You are viewing a plain text version of this content. The canonical link for it is here.
Posted to user@spark.apache.org by "Devi P.V" <de...@gmail.com> on 2016/11/16 07:05:47 UTC

what is the optimized way to combine multiple dataframes into one dataframe ?

Hi all,

I have 4 data frames with three columns,

client_id,product_id,interest

I want to combine these 4 dataframes into one dataframe.I used union like
following

df1.union(df2).union(df3).union(df4)

But it is time consuming for bigdata.what is the optimized way for doing
this using spark 2.0 & scala


Thanks

Re: what is the optimized way to combine multiple dataframes into one dataframe ?

Posted by Deepak Sharma <de...@gmail.com>.
Can you try caching the individual dataframes and then union them?
It may save you time.

Thanks
Deepak

On Wed, Nov 16, 2016 at 12:35 PM, Devi P.V <de...@gmail.com> wrote:

> Hi all,
>
> I have 4 data frames with three columns,
>
> client_id,product_id,interest
>
> I want to combine these 4 dataframes into one dataframe.I used union like
> following
>
> df1.union(df2).union(df3).union(df4)

——

- **Tasks**:
- 1) Answer these questions from the thread:
(a) How many dataframes does the first poster want to combine, and which three columns do they share?
(b) Which Spark version and which language does the first poster name?
(c) What does the reply from Deepak Sharma suggest trying?
- 2) In the thread, why does the first poster ask for another way to combine the dataframes than df1.union(df2).union(df3).union(df4)?

- **Exercise data**:
——

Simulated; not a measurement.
{"formula": "Cu2Sn3Cl8", "space_group": "C2/m", "property": "orbital make-up of the electronic states", "method": {"name": "r²SCAN+rVV10, with Löwdin's projections of the states", "program": "our DFT code", "known_error": "In our tests on 61 crystals, our DFT code and VASP agreed within 0.05 eV on a centre and 1 point on a share nine times in ten, but another choice of orbitals often changes a share by 10 to 60% of itself, and typically moves a centre by 0.1 eV, or by 0.3 for an early metal's d and 0.7 for a metal's p."}, "notes": ["Our DFT code projects the states on free atoms' orbitals, made orthogonal by Löwdin's method, and our own script averages over energy, so counts and shares are approximate.", "A shell's centre is the mean energy of the middle 80% of its filled states, over all its element's atoms, and its marks are the means around their 10% and 90% points. Its count includes its share of the bonds, so a formally empty shell has one too.", "Energies are from the valence-band top, and states are counted down to −12 eV, or −17 for Sn 5s, Sn 5p and Cl 3p. A shell may have gaps between its marks, so its centre is a mean and needn't be a level. Weight in a distant band can pull a mark far out, and the centre too.", "The shares of the highest filled and the lowest empty state are means over any states that are degenerate with them. Those within 0.3 eV can differ, since a flatter band nearby can outweigh that state.", "The rest of the states lies in shells that aren't named, such as most elements' outer s, or in no orbital, as between the atoms. Most metals' empty p shells aren't projected on, so their neighbours' counts and shares take in part of that weight.", "These states are calculated without spin–orbit coupling, which would split Sn 5p.", "The remaining notes are on the crystal's structure and ground state.", "r²SCAN binds monovalent Cu in halides too weakly against divalent Cu and the metal, by 0.3 to 0.5 eV for each Cu atom in our tests against measurement. So it makes the real CuCl, CuBr and CuI unstable, and halides with less Cu too stable.", "r²SCAN+rVV10 puts Cu's and Ag's filled d levels too high, so such a compound's gap is typically 1 to 2 eV too narrow, and can close."], "caution": "The crystal's structure or ground state is in some doubt; see the notes after the results.", "values": {"filled_shells": {"Cu 3d": {"electrons_per_atom": 9.8, "centre_eV": -0.7, "lower_mark_eV": -2.8, "upper_mark_eV": -0.1}, "Sn 5s": {"electrons_per_atom": 2.0, "centre_eV": -5.47, "lower_mark_eV": -7.9, "upper_mark_eV": -1.1}, "Sn 5p": {"electrons_per_atom": 1.3, "centre_eV": null, "lower_mark_eV": null, "upper_mark_eV": -2.5}, "Cl 3p": {"electrons_per_atom": 5.5, "centre_eV": -3.79, "lower_mark_eV": -5.5, "upper_mark_eV": -1.7}}, "shares_within_0.3_eV_of_the_valence_band_top_percent": {"Cu 3d": 74, "Cl 3p": 20, "Sn 5s": 3, "Sn 5p": 1, "the rest": 2}, "shares_within_0.3_eV_of_the_conduction_band_bottom_percent": {"Sn 5p": 73, "Cl 3p": 7, "Cu 3d": 1, "the rest": 19}, "shares_of_the_highest_filled_state_percent": {"Cu 3d": 65, "Cl 3p": 27, "Sn 5s": 7, "the rest": 1}, "shares_of_the_lowest_empty_state_percent": {"Sn 5p": 75, "Cl 3p": 5, "Cu 3d": 1, "the rest": 20}}, "structure": {"cell": {"a": 12.292, "b": 8.35, "c": 7.127, "beta": 112.69}, "sites": [["Cu", "4i", 0.3781, 0, 0.9169], ["Sn", "2a", 0, 0, 0], ["Sn", "4h", 0, 0.2611, 0.5], ["Cl", "4i", 0.1344, 0, 0.7525], ["Cl", "4i", 0.368, 0, 0.2296], ["Cl", "8j", 0.1284, 0.2639, 0.242]], "relaxed_in": "r²SCAN+rVV10", "starting_structure": "a calculated one from the Alexandria database"}, "ground_state": {"method": "r²SCAN+rVV10", "program": "our DFT code", "energy_above_hull_meV_per_atom": 79, "magnetic_order": "none"}, "notes_on_the_results": {"notes": ["Part of Sn 5p lies far down, among the s bands, which pull its lower mark down to −16.0 eV, and can pull its centre too, which comes out at −5.92 eV, so neither is given as a value.", "The remaining notes are on the crystal's structure and ground state.", "The crystal's strongest bonds, judged by their lengths, formed layers before its relaxation, and now form a three-dimensional network."]}, "run_times": {"this_property": ["Our DFT code, r²SCAN+rVV10 single point with density of states (13 atoms, 4×4×4 k-mesh, 9×9×9 k-mesh for the density of states): 71 s on 16 vCPUs (Intel Xeon)."]}}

——

- **Task responses**:
- 1)
(a) Four dataframes, with the columns client_id, product_id and interest.
(b) Spark 2.0 and Scala.
(c) Caching the individual dataframes and then running the union on them.

- 2) The chain of union calls is time consuming for big data. The poster wants an optimized way to do it with Spark 2.0 and Scala.